7. Mutate

Author

Patrick Spauster

Video Tutorial

Mutate

Mutate is an incredibly powerful tool to create new columns and new variables.

Let’s grab our code to read in the clean dataframe

fhv_clean <- read_csv(file = "For_Hire_Vehicles__FHV__-_Active.csv") %>% 
  clean_names() %>% 
  rename(hybrid = veh)

We create a new column with mutate by setting the name of our new column and a new value

fhv_clean %>% 
  mutate(city = "New York City")

You can create multiple new columns (...) at once

fhv_clean %>% 
  mutate(city = "New York City",
         active = TRUE) #I can overwrite column names too.

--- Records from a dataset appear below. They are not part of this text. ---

DFT results

formula & symmetry & theory & result & observed \\
\hline
TmVO4 & I4_1/amd & Boltzmann equation in r2SCAN & share of the lattice thermal conductivity that is tunnelling between modes at 300 K by the Boltzmann equation in r2SCAN 4.89 %; ratio of the best direction's lattice thermal conductivity to the worst's at 300 K by the Boltzmann equation in r2SCAN 1.23; lattice thermal conductivity in its worst direction at 300 K by the Boltzmann equation in r2SCAN 6.89 W/(m K); mean width of the phonons, as a share of their frequency, at 300 K by the Boltzmann equation in r2SCAN 2.25 %; mean lattice thermal conductivity at 300 K by the Boltzmann equation in r2SCAN 7.41 W/(m K); mean lattice thermal conductivity in r2SCAN at 300 K in grains of 20 nm 3.42 W/(m K) & - \\
powellite (CaMoO4) & - & Boltzmann equation in r2SCAN & share of the lattice thermal conductivity that is tunnelling between modes at 300 K by the Boltzmann equation in r2SCAN 10.88 %; ratio of the lattice thermal conductivity in r2SCAN at 300 K in the best direction to that in the worst 1.09; lattice thermal conductivity in r2SCAN at 300 K in the worst direction 3.30 W/(m K); mean width of the phonons, as a share of their frequency, in r2SCAN at 300 K 2.4 %; mean lattice thermal conductivity at 300 K by the Boltzmann equation in r2SCAN 3.50 W/(m K) & thermal conductivity = 3.97 W/(m K) (298 K) \\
[LAK with a full core hole on r2SCAN geometries] amorphous In2O3, O atom (neighbours In at 2.06 Å (which has 5 O), In at 2.26 Å (6 O), In at 2.33 Å (6 O), In at 2.37 Å (6 O)), defect-free, quenched sample 3, 1 eV broadening, energy scale calibrated to ZnO's measured peak (remark: such values missed their lab check; a learned potential made the glass): O K-edge absorption threshold (taken at a cross-section of 0.25 Mb) = 531.34 eV, normalized first moment of the O K-edge XAS spectrum over 528–548 eV = 538.03 eV, 1st peak energy in O K-XANES (of 3 peaks) = 533.3 eV, O K-edge absorption peak energy (2nd of 3 peaks) = 537.6 eV, energy of the 3rd of 3 absorption maxima at the oxygen K edge = 545.1 eV
[LAK with a full core hole on r2SCAN geometries] a-InGaZnO4 cooled at a rate of 3 × 10¹² K/s, O atom (neighbours Ga at 1.84 Å (which has 4 O), Ga at 1.85 Å (5 O), Zn at 2.04 Å (4 O)), defect-free, quenched sample 4, 1 eV broadening, energy scale calibrated to ZnO's measured peak (remark: such values missed their lab check; a learned potential made the glass): O K-edge absorption threshold (taken at a cross-section of 0.25 Mb) = 532.98 eV, normalized first moment of the O K-edge XAS spectrum over 528–548 eV = 538.32 eV, 1st peak energy in O K-XANES (of 2 peaks) = 535.2 eV, O K-edge absorption peak energy (2nd of 2 peaks) = 537.1 eV
[LAK with a full core hole on r2SCAN geometries] amorphous Ga2O3, mean spectrum of 8 random O atoms, defect-free, quenched sample 1, 1 eV broadening, energy scale calibrated to ZnO's measured peak (remark: such values missed their lab check; a learned potential made the glass): O K-edge absorption threshold (taken at a cross-section of 0.25 Mb) = 532.95 eV, normalized first moment of the O K-edge XAS spectrum over 528–548 eV = 539.00 eV, energy of the sole O K-edge XANES peak = 534.8 eV
[LAK with a full core hole on r2SCAN geometries] amorphous indium zinc oxide with an atomic In:Zn ratio of 1:1, O atom (neighbours Zn at 1.97 Å (which has 3 O), In at 2.12 Å (5 O), In at 2.23 Å (5 O), In at 2.27 Å (6 O); 2.7 Å from the defect) at an O vacancy (charge +2; the missing O was bonded to 2 In and 2 Zn; nearest metals Zn at 2.3 Å, In at 2.5 Å, In at 2.7 Å, Zn at 3.1 Å and Zn at 3.2 Å), 1 eV broadening, energy scale calibrated to ZnO's measured peak (remark: such values missed their lab check; a learned potential made the glass): O K-edge absorption threshold (taken at a cross-section of 0.25 Mb) = 531.40 eV, normalized first moment of the O K-edge XAS spectrum over 528–548 eV = 538.19 eV, 1st peak energy in O K-XANES (of 2 peaks) = 533.3 eV, O K-edge absorption peak energy (2nd of 2 peaks) = 538.4 eV
[r2SCAN with a full core hole] amorphous indium zinc oxide with an atomic In:Zn ratio of 1:3, O atom (neighbours Zn at 1.95 Å (which has 4 O), Zn at 2.12 Å (4 O), In at 2.13 Å (5 O), In at 2.15 Å (5 O)), defect-free, quenched sample 3, 1 eV broadening, energy scale calibrated to ZnO's measured peak (remark: such values missed their lab check; a learned potential made the glass): O K-edge absorption threshold (taken at a cross-section of 0.25 Mb) = 531.68 eV, normalized first moment of the O K-edge XAS spectrum over 528–548 eV = 538.54 eV, 1st peak energy in O K-XANES (of 3 peaks) = 533.3 eV, O K-edge absorption peak energy (2nd of 3 peaks) = 535.0 eV, energy of the 3rd of 3 absorption maxima at the oxygen K edge = 537.3 eV
[r2SCAN with half a core hole] amorphous InGaZnO_x (In/Ga/Zn molar ratio 5/1/6), O atom (neighbours Zn at 2.02 Å (which has 4 O), In at 2.14 Å (5 O), Zn at 2.24 Å (5 O), In at 2.36 Å (6 O)), defect-free, quenched sample 4, 1 eV broadening, energy scale calibrated to ZnO's measured peak (remark: such values missed their lab check; a learned potential made the glass): O K-edge absorption threshold (taken at a cross-section of 0.25 Mb) = 531.01 eV, normalized first moment of the O K-edge XAS spectrum over 528–548 eV = 537.92 eV, 1st peak energy in O K-XANES (of 2 peaks) = 535.9 eV, O K-edge absorption peak energy (2nd of 2 peaks) = 537.9 eV
[LAK with a full core hole on r2SCAN geometries] amorphous InGaZnO_x (In/Ga/Zn molar ratio 2/2/1), O atom (neighbours Ga at 1.87 Å (which has 4 O), In at 2.12 Å (5 O), In at 2.15 Å (5 O)), defect-free, quenched sample 2, 1 eV broadening, energy scale calibrated to ZnO's measured peak (remark: such values missed their lab check; a learned potential made the glass): O K-edge absorption threshold (taken at a cross-section of 0.25 Mb) = 531.59 eV, normalized first moment of the O K-edge XAS spectrum over 528–548 eV = 538.51 eV, 1st peak energy in O K-XANES (of 4 peaks) = 533.2 eV, O K-edge absorption peak energy (2nd of 4 peaks) = 536.6 eV, energy of the 3rd of 4 absorption maxima at the oxygen K edge = 538.9 eV, O K-edge XANES peak energy (peak 4 of 4) = 545.0 eV
[r2SCAN with half a core hole] amorphous In-Ga-Zn oxide (In:Ga:Zn = 3:1:2), O atom (neighbours Ga at 1.87 Å (which has 4 O), In at 2.17 Å (5 O), In at 2.21 Å (6 O); 2.96 Å from the defect) at an O vacancy (charge 0; the missing O was bonded to 1 In, 1 Ga and 2 Zn; nearest metals Ga at 1.7 Å, Zn at 1.8 Å, Zn at 1.9 Å, In at 2.6 Å and Ga at 3.3 Å), 1 eV broadening, energy scale calibrated to ZnO's measured peak (remark: such values missed their lab check; a learned potential made the glass): O K-edge absorption threshold (taken at a cross-section of 0.25 Mb) = 531.31 eV, normalized first moment of the O K-edge XAS spectrum over 528–548 eV = 538.45 eV, 1st peak energy in O K-XANES (of 3 peaks) = 534.4 eV, O K-edge absorption peak energy (2nd of 3 peaks) = 537.8 eV, energy of the 3rd of 3 absorption maxima at the oxygen K edge = 547.1 eV
[LAK with a full core hole on r2SCAN geometries] amorphous InGaZnO_x (In/Ga/Zn molar ratio 1/1/2), O atom (neighbours Ga at 1.83 Å (which has 4 O), Ga at 1.96 Å (5 O), Zn at 2.00 Å (4 O)), defect-free, quenched sample 1, 1 eV broadening, energy scale calibrated to ZnO's measured peak (remark: such values missed their lab check; a learned potential made the glass): O K-edge absorption threshold (taken at a cross-section of 0.25 Mb) = 532.07 eV, normalized first moment of the O K-edge XAS spectrum over 528–548 eV = 538.92 eV, 1st peak energy in O K-XANES (of 3 peaks) = 533.7 eV, O K-edge absorption peak energy (2nd of 3 peaks) = 541.5 eV, energy of the 3rd of 3 absorption maxima at the oxygen K edge = 547.2 eV
[r2SCAN with a full core hole] amorphous indium gallium oxide with an atomic In:Ga ratio of 1:1, O atom (neighbours Ga at 1.82 Å (which has 4 O), Ga at 1.93 Å (5 O), In at 2.20 Å (5 O)), defect-free, quenched sample 2, 1 eV broadening, energy scale calibrated to ZnO's measured peak (remark: such values missed their lab check; a learned potential made the glass): O K-edge absorption threshold (taken at a cross-section of 0.25 Mb) = 532.35 eV, normalized first moment of the O K-edge XAS spectrum over 528–548 eV = 538.85 eV, 1st peak energy in O K-XANES (of 4 peaks) = 533.9 eV, O K-edge absorption peak energy (2nd of 4 peaks) = 535.0 eV, energy of the 3rd of 4 absorption maxima at the oxygen K edge = 540.2 eV, O K-edge XANES peak energy (peak 4 of 4) = 545.5 eV
[r2SCAN with half a core hole] amorphous InGaZnO_x (In/Ga/Zn molar ratio 4/1/1), O atom (of a hydroxyl; neighbours In at 2.22 Å (which has 6 O), In at 2.28 Å (5 O), In at 2.30 Å (5 O); H at 1.007 Å; 1.01 Å from the defect) at interstitial H (charge +1; as a hydroxyl; nearest metals In at 2.7 Å, Ga at 2.7 Å, In at 2.7 Å, In at 2.8 Å and In at 2.9 Å), 1 eV broadening, energy scale calibrated to ZnO's measured peak (remark: such values missed their lab check; a learned potential made the glass): O K-edge absorption threshold (taken at a cross-section of 0.25 Mb) = 533.06 eV, normalized first moment of the O K-edge XAS spectrum over 528–548 eV = 539.93 eV, 1st peak energy in O K-XANES (of 2 peaks) = 534.5 eV, O K-edge absorption peak energy (2nd of 2 peaks) = 541.2 eV
[LAK with a full core hole on r2SCAN geometries] amorphous InGaZnO_x (In/Ga/Zn molar ratio 1/3/2), O atom (neighbours Zn at 1.89 Å (which has 4 O), In at 2.03 Å (6 O), In at 2.18 Å (5 O)), defect-free, quenched sample 1, 1 eV broadening, energy scale calibrated to ZnO's measured peak (remark: such values missed their lab check; a learned potential made the glass): O K-edge absorption threshold (taken at a cross-section of 0.25 Mb) = 531.27 eV, normalized first moment of the O K-edge XAS spectrum over 528–548 eV = 538.25 eV, 1st peak energy in O K-XANES (of 3 peaks) = 532.7 eV, O K-edge absorption peak energy (2nd of 3 peaks) = 535.1 eV, energy of the 3rd of 3 absorption maxima at the oxygen K edge = 539.3 eV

I've made this active column boolean (true or false)

Mutate with logical expressions

Where mutate gets powerful is when you use it with logical expressions. Here we use if_else()

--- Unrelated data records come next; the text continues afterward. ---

{"formula": "Ca4BiTe2I", "sg": "I4/mmm, #139", "case": "(100)-oriented surface, film 15.8 angstroms in thickness", "xc": "DFT-HSE06", "avg. NN distance rNN [Å]": 3.135, "film thickness t from the outermost nuclear positions [Å]": 13.32, "closest atom–atom distance [Å]": 3.049}
{"formula": "Ag2CuSn", "sg": "Pmmn", "case": "(100) surface, 6.9 Å film", "xc": "DFT-r2SCAN", "avg. NN distance rNN [Å]": 2.827, "film thickness t from the outermost nuclear positions [Å]": 4.958, "closest atom–atom distance [Å]": 2.770}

Simulation summary

We ran the study of adsorption in HSE06 (starting from r²SCAN's structures) on the (10-11) surface of CaBe2P2 in P-3m1 and found that its ΔE_O* (HSE06) is 0.11 eV, its ΔE_S* (HSE06) is -0.46 eV and its E_ads(O) − E_ads(S) (HSE06) is 0.57 eV.

We ran the study of a defect (r²SCAN+rVV10, against HSE06's band edges) on interstitial Br in Cd2Sn2SbAs3 in C2 and found that its energy of formation of the defect with the Fermi energy at the gap centre, in the growth limit that favours it is 2.15 eV and its formation energy of the interstitial with the Fermi level at midgap, referenced to the pure element is 0.67 eV.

* VN<sub>2</sub>S<sub>6</sub> (R3, rhombohedral), (0001) in-plane biaxial strain of +1.5%: r2SCAN+D3(BJ) volume 17.7 Å³/atom
* calcium molybdenum oxide (CaMo<sub>2</sub>O<sub>4</sub>) (I4<sub>1</sub>/amd, tetragonal), uniaxial [100] strain of +3.6%: r2SCANh calculated minimum direct band gap 1.802 eV, largest local spin magnetic moment μ<sub>spin</sub> 2.278 μB
* CoPdNi<sub>4</sub> intermetallic (Cmmm, orthorhombic), (001) in-plane biaxial strain of +0.75%: HISS (remark: doubtful: it relaxed to a cell whose proportions differ from the given one's by over 8%) density of states within about 0.2 eV of the Fermi energy 0.287 states/eV per atom, DOS spin polarization near E<sub>F</sub> -31.43 %, largest local spin magnetic moment μ<sub>spin</sub> 2.141 μB, total energy per atom referenced to zero strain 42.34 meV/atom, average in-plane stress (σ<sub>xx</sub> + σ<sub>yy</sub>)/2 (tensile > 0) 0.642 GPa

fhv_rideshare <- fhv_clean %>% 
  mutate(rideshare = if_else(
    condition = base_name == "UBER USA, LLC",
    true = "rideshare",
    false = "limo"
  )) #if it's an uber call it rideshare, if its a limo call it something else
#notice I named the arguments here! A good practice when the argument is not ...

Tabulate the variable we made with the count() funtion

fhv_rideshare %>% 
  count(rideshare)

What if we have more than one logical expression we care about? Check out case_when.

fhv_blackcar <- fhv_clean %>% 
  mutate(
    ride_type = case_when(
      base_name == "UBER USA, LLC" & base_type == "BLACK-CAR" ~ "BLACK CAR RIDESHARE",
      base_name != "UBER USA, LLC" & base_type == "BLACK-CAR" ~ "BLACK CAR NON-RIDESHARE",
      TRUE ~ base_type #if it doesn't meet either condition, return the base_type
    ))

Use & and | for and and or logical expressions with multiple conditions

fhv_blackcar %>% 
  count(ride_type)#now we have four categories!

Normalizing with Mutate

You can use statistical functions like mean to normalize data with mutate. mean will return the average of all the vehicle years. You can use mutate to generate a new variable that takes the distance from each observation to the mean.

fhv_clean %>% 
  mutate(year_norm = vehicle_year/mean(vehicle_year, na.rm = T),
         year_pct = percent_rank(vehicle_year)) %>% 
  select(vehicle_license_number, vehicle_year, year_norm, year_pct)